§ **Exercise prompt**: According to the blog post about the Record Matcher, which organization created that tool and later shared it as open source software?

§ **Document segment**:

[Start of section]

Busting Silos with the Record Matcher: Here’s How We Leverage AI for Entity Resolution

May 1, 2026

—

by

EDITOR’S NOTE: We’ve blogged before about the awkward – and often inappropriate – mismatch between the nature of most “generative AI” tools and the actual needs of the human service sector and the people being served by them. Specifically, these tools work with probabilistic patterns of language: they produce plausible sentences, which is not the same thing as reliable information. Without a reliable supply of human-assured data, they simply can’t be trusted to help vulnerable people in need.

That’s not to say it’s all a total bust. We’ve featured examples of promising use cases for AI tools here on the blog. They just don’t look like AI replacing humans in producing information, much less helping people find and use information. Rather, as pattern-recognition tools, these tools can usefully help humans work with common patterns in data management.

Here on our blog today we share a great example from Connect211, who recently told us about their new Record Matcher tool – which they have since shared as open source software. In this new post, originally shared on their blog, CEO Skyler Young tells us about how they’ve built a cyborg system that helps resolve one of the oldest problems in the human service information-and-referral field: redundant directory data silos.

This new Record Matcher tool is building a machine-learning model that can be used to instantaneously compare different datasets containing redundant information, in order to help resource data managers figure out which records are actually about the same organizational entity. This is harder than it sounds – as the post below explains in copious detail – but these new AI tools are making it much much easier. In turn, this is unlocking new possibilities for cooperation among organizations that have previously been locked in wasteful competitive databasing for generations. This is the kind of nerdery that we get really excited about.

So check out the post below – and their Github repo, if you’re technically inclined. We’ll share more details soon, but reach out in the meantime if you have any questions or suggestions.

[End of section]

§ **Information provided**:
[Start of section]

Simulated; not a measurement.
{"material": "amorphous Zr₀.₈Sm₀.₂O₁.₃₈N₀.₃₅ on 4H-SiC", "family": "amorphous insulators on GaN and silicon carbide", "design": {"channel": "4H-SiC", "host": "Zr", "guest": "Sm", "share": 0.2, "nitrogen": 0.2}, "what": "one periodic stack of partly crystallised Zr₀.₈Sm₀.₂O₁.₃₈N₀.₃₅ and 4H-SiC(0001), with two interfaces", "formula": "Sm7Zr28C120H24N15O56Si120", "method": "Quenched from the melt with the learned potential PET-MAD, and partly relaxed in r²SCAN (our DFT code) with the channel's inner planes held. The barriers use this stack's line-up, HSE06 edges for the channel, and dielectric-dependent PBE0 edges for the vibrating glass. The channel is two mirrored halves, whose backs are capped with hydrogen and face each other across a gap.", "check_against_measurements": {"summary": "Barriers for holes were compared with 18 photoemission values from three groups, mostly of simple oxides on GaN. A change of insulator within one group's values was 0.63 eV off, against 1.03 eV for predicting no change, but among the metal oxides alone it was hardly better than predicting no change. Barriers for electrons failed the same check (1.6 eV off, no better than no change), and oxynitrides, the interface's own dipole and the other properties are unchecked.", "properties": {"barrier for holes": {"bar": "missed, with an error in a change of 0.63 eV, where 0.5 was allowed and predicting no change gives 1.03", "least_change_taken_as_resolved": "0.65 eV"}}, "failed": {"barrier for electrons": "an error in a change of 1.63 eV, against a bar of 0.50 and 1.60 for predicting no change"}}, "known_limit": "Against 12 measured cases on GaN and SiC, ten of this method's conduction edges were within about 0.8 eV, as often high as low. MgO's was about 3 eV too low, and that of an oxide of Al and Ti 1.5 eV too high. So a change in the barrier for electrons between insulators was no better than predicting none. Where our DFT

[End of section]

§ **Completed task**: Connect211